▸ **REQUIREMENT**: What is needed is the whole of the data, set down exactly.
INPUT FOR THIS TASK Start Marker
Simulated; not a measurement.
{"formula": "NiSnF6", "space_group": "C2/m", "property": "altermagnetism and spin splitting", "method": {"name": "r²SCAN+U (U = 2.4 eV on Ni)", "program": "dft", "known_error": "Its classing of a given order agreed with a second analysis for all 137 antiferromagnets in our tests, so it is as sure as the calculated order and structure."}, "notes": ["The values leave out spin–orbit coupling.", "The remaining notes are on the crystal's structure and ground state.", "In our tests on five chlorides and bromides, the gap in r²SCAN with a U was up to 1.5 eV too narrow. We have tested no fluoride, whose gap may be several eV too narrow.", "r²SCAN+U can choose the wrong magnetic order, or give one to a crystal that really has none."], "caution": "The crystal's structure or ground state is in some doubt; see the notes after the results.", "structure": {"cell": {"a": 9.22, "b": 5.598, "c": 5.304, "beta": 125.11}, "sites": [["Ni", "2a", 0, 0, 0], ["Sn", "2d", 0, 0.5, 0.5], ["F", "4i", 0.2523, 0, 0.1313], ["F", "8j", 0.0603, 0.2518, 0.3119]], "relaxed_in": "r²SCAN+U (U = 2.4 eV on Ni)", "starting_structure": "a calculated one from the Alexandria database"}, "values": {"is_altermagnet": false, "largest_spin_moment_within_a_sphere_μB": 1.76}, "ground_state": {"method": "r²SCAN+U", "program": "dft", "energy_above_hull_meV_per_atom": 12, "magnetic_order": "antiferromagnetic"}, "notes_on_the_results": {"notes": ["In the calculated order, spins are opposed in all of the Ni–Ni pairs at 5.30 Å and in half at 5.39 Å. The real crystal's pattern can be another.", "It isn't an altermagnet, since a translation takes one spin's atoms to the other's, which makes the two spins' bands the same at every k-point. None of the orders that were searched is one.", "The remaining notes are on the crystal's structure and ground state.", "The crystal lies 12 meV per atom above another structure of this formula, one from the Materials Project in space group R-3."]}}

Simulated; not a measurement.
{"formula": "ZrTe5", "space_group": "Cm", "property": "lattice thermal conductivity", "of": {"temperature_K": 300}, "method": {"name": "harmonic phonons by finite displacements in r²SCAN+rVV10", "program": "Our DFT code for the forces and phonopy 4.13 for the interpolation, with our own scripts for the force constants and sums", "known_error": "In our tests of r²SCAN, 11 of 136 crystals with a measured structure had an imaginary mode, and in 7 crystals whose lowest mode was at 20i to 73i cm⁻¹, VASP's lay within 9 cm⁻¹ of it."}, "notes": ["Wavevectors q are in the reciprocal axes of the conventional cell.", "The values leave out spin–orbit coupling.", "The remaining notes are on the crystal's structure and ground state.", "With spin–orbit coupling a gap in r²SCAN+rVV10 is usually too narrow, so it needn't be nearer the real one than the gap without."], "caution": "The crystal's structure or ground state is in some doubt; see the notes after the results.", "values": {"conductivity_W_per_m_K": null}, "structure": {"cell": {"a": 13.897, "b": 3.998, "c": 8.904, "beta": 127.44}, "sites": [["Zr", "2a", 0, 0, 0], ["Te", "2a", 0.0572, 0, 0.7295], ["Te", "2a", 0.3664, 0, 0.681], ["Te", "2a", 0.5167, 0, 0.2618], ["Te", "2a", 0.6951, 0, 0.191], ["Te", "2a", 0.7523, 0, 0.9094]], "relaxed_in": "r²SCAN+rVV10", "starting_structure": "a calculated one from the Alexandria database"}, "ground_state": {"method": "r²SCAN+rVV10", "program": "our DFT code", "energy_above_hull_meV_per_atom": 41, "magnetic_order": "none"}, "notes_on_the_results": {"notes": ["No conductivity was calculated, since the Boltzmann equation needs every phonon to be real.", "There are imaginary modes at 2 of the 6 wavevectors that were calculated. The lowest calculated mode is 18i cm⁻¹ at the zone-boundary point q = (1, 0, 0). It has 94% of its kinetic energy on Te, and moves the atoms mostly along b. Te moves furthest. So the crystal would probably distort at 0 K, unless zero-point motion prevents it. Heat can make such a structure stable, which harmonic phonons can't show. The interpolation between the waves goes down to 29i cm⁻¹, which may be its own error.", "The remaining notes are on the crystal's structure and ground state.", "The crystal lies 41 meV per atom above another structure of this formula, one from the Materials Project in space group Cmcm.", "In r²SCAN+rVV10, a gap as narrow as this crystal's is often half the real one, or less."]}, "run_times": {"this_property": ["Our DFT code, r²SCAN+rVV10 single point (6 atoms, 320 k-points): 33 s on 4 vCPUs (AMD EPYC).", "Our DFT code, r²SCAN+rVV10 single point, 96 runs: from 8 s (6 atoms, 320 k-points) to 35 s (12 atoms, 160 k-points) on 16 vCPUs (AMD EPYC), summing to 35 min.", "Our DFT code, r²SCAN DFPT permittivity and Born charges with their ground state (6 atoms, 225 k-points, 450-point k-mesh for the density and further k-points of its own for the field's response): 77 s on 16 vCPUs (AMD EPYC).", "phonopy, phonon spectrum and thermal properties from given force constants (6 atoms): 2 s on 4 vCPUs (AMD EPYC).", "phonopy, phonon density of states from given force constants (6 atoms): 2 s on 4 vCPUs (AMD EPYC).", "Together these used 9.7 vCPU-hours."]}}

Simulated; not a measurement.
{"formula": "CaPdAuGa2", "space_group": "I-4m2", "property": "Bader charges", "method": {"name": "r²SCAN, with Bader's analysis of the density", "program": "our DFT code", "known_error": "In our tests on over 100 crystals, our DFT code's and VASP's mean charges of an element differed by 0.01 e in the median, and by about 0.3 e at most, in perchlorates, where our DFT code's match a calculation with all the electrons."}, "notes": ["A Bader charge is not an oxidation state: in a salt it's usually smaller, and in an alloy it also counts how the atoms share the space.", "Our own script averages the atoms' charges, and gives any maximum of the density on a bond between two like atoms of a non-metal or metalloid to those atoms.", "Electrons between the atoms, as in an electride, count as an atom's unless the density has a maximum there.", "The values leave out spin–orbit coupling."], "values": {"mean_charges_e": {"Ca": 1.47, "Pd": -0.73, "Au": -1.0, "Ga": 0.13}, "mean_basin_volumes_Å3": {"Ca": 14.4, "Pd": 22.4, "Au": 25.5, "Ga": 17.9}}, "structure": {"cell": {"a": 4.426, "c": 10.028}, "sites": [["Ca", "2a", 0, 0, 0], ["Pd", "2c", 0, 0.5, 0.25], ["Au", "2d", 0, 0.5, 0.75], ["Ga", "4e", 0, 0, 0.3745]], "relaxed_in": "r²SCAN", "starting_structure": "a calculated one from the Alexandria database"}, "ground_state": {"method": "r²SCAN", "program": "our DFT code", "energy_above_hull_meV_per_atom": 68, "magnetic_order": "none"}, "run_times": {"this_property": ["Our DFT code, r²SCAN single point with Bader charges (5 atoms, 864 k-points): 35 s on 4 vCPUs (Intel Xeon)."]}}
INPUT FOR THIS TASK End Marker
▸ **OUTPUT**:
Simulated; not a measurement.
{"formula": "NiSnF6", "space_group": "C2/m", "property": "altermagnetism and spin splitting", "method": {"name": "r²SCAN+U (U = 2.4 eV on Ni)", "program": "dft", "known_error": "Its classing of a given order agreed with a second analysis for all 137 antiferromagnets in our tests, so it is as sure as the calculated order and structure."}, "notes": ["The values leave out spin–orbit coupling.", "The remaining notes are on the crystal's structure and ground state.", "In our tests on five chlorides and bromides, the gap in r²SCAN with a U was up to 1.5 eV too narrow. We have tested no fluoride, whose gap may be several eV too narrow.", "r²SCAN+U can choose the wrong magnetic order, or give one to a crystal that really has none."], "caution": "The crystal's structure or ground state is in some doubt; see the notes after the results.", "structure": {"cell": {"a": 9.22, "b": 5.598, "c": 5.304, "beta": 125.11}, "sites": [["Ni", "2a", 0, 0, 0], ["Sn", "2d", 0, 0.5, 0.5], ["F", "4i", 0.2523, 0, 0.1313], ["F", "8j", 0.0603, 0.2518, 0.3119]], "relaxed_in": "r²SCAN+U (U = 2.4 eV on Ni)", "starting_structure": "a calculated one from the Alexandria database"}, "values": {"is_altermagnet": false, "largest_spin_moment_within_a_sphere_μB": 1.76}, "ground_state": {"method": "r²SCAN+U", "program": "dft", "energy_above_hull_meV_per_atom": 12, "magnetic_order": "antiferromagnetic"}, "notes_on_the_results": {"notes": ["In the calculated order, spins are opposed in all of the Ni–Ni pairs at 5.30 Å and in half at 5.39 Å. The real crystal's pattern can be another.", "It isn't an altermagnet, since a translation takes one spin's atoms to the other's, which makes the two spins' bands the same at every k-point. None of the orders that were searched is one.", "The remaining notes are on the crystal's structure and ground state.", "The crystal lies 12 meV per atom above another structure of this formula, one from the Materials Project in space group R-3."]}}

Simulated; not a measurement.
{"formula": "ZrTe5", "space_group": "Cm", "property": "lattice thermal conductivity", "of": {"temperature_K": 300}, "method": {"name": "harmonic phonons by finite displacements in r²SCAN+rVV10", "program": "Our DFT code for the forces and phonopy 4.13 for the interpolation, with our own scripts for the force constants and sums", "known_error": "In our tests of r²SCAN, 11 of 136 crystals with a measured structure had an imaginary mode, and in 7 crystals whose lowest mode was at 20i to 73i cm⁻¹, VASP's lay within 9 cm⁻¹ of it."}, "notes": ["Wavevectors q are in the reciprocal axes of the conventional cell.", "The values leave out spin–orbit coupling.", "The remaining notes are on the crystal's structure and ground state.", "With spin–orbit coupling a gap in r²SCAN+rVV10 is usually too narrow, so it needn't be nearer the real one than the gap without."], "caution": "The crystal's structure or ground state is in some doubt; see the notes after the results.", "values": {"conductivity_W_per_m_K": null}, "structure": {"cell": {"a": 13.897, "b": 3.998, "c": 8.904, "beta": 127.44}, "sites": [["Zr", "2a", 0, 0, 0], ["Te", "2a", 0.0572, 0, 0.7295], ["Te", "2a", 0.3664, 0, 0.681], ["Te", "2a", 0.5167, 0, 0.2618], ["Te", "2a", 0.6951, 0, 0.191], ["Te", "2a", 0.7523, 0, 0.9094]], "relaxed_in": "r²SCAN+rVV10", "starting_structure": "a calculated one from the Alexandria database"}, "ground_state": {"method": "r²SCAN+rVV10", "program": "our DFT code", "energy_above_hull_meV_per_atom": 41, "magnetic_order": "none"}, "notes_on_the_results": {"notes": ["No conductivity was calculated, since the Boltzmann equation needs every phonon to be real.", "There are imaginary modes at 2 of the 6 wavevectors that were calculated. The lowest calculated mode is 18i cm⁻¹ at the zone-boundary point q = (1, 0, 0). It has 94% of its kinetic energy on Te, and moves the atoms mostly along b. Te moves furthest. So the crystal would probably distort at 0 K, unless zero-point motion prevents it. Heat can make such a structure stable, which harmonic phonons can't show. The interpolation between the waves goes down to 29i cm⁻¹, which may be its own error.", "The remaining notes are on the crystal's structure and ground state.", "The crystal lies 41 meV per atom above another structure of this formula, one from the Materials Project in space group Cmcm.", "In r²SCAN+rVV10, a gap as narrow as this crystal's is often half the real one, or less."]}, "run_times": {"this_property": ["Our DFT code, r²SCAN+rVV10 single point (6 atoms, 320 k-points): 33 s on 4 vCPUs (AMD EPYC).", "Our DFT code, r²SCAN+rVV10 single point, 96 runs: from 8 s (6 atoms, 320 k-points) to 35 s (12 atoms, 160 k-points) on 16 vCPUs (AMD EPYC), summing to 35 min.", "Our DFT code, r²SCAN DFPT permittivity and Born charges with their ground state (6 atoms, 225 k-points, 450-point k-mesh for the density and further k-points of its own for the field's response): 77 s on 16 vCPUs (AMD EPYC).", "phonopy, phonon spectrum and thermal properties from given force constants (6 atoms): 2 s on 4 vCPUs (AMD EPYC).", "phonopy, phonon density of states from given force constants (6 atoms): 2 s on 4 vCPUs (AMD EPYC).", "Together these used 9.7 vCPU-hours."]}}

Simulated; not a measurement.
{"formula": "CaPdAuGa2", "space_group": "I-4m2", "property": "Bader charges", "method": {"name": "r²SCAN, with Bader's analysis of the density", "program": "our DFT code", "known_error": "In our tests on over 100 crystals, our DFT code's and VASP's mean charges of an element differed by 0.01 e in the median, and by about 0.3 e at most, in perchlorates, where our DFT code's match a calculation with all the electrons."}, "notes": ["A Bader charge is not an oxidation state: in a salt it's usually smaller, and in an alloy it also counts how the atoms share the space.", "Our own script averages the atoms' charges, and gives any maximum of the density on a bond between two like atoms of a non-metal or metalloid to those atoms.", "Electrons between the atoms, as in an electride, count as an atom's unless the density has a maximum there.", "The values leave out spin–orbit coupling."], "values": {"mean_charges_e": {"Ca": 1.47, "Pd": -0.73, "Au": -1.0, "Ga": 0.13}, "mean_basin_volumes_Å3": {"Ca": 14.4, "Pd": 22.4, "Au": 25.5, "Ga": 17.9}}, "structure": {"cell": {"a": 4.426, "c": 10.028}, "sites": [["Ca", "2a", 0, 0, 0], ["Pd", "2c", 0, 0.5, 0.25], ["Au", "2d", 0, 0.5, 0.75], ["Ga", "4e", 0, 0, 0.3745]], "relaxed_in": "r²SCAN", "starting_structure": "a calculated one from the Alexandria database"}, "ground_state": {"method": "r²SCAN", "program": "our DFT code", "energy_above_hull_meV_per_atom": 68, "magnetic_order": "none"}, "run_times": {"this_property": ["Our DFT code, r²SCAN single point with Bader charges (5 atoms, 864 k-points): 35 s on 4 vCPUs (Intel Xeon)."]}}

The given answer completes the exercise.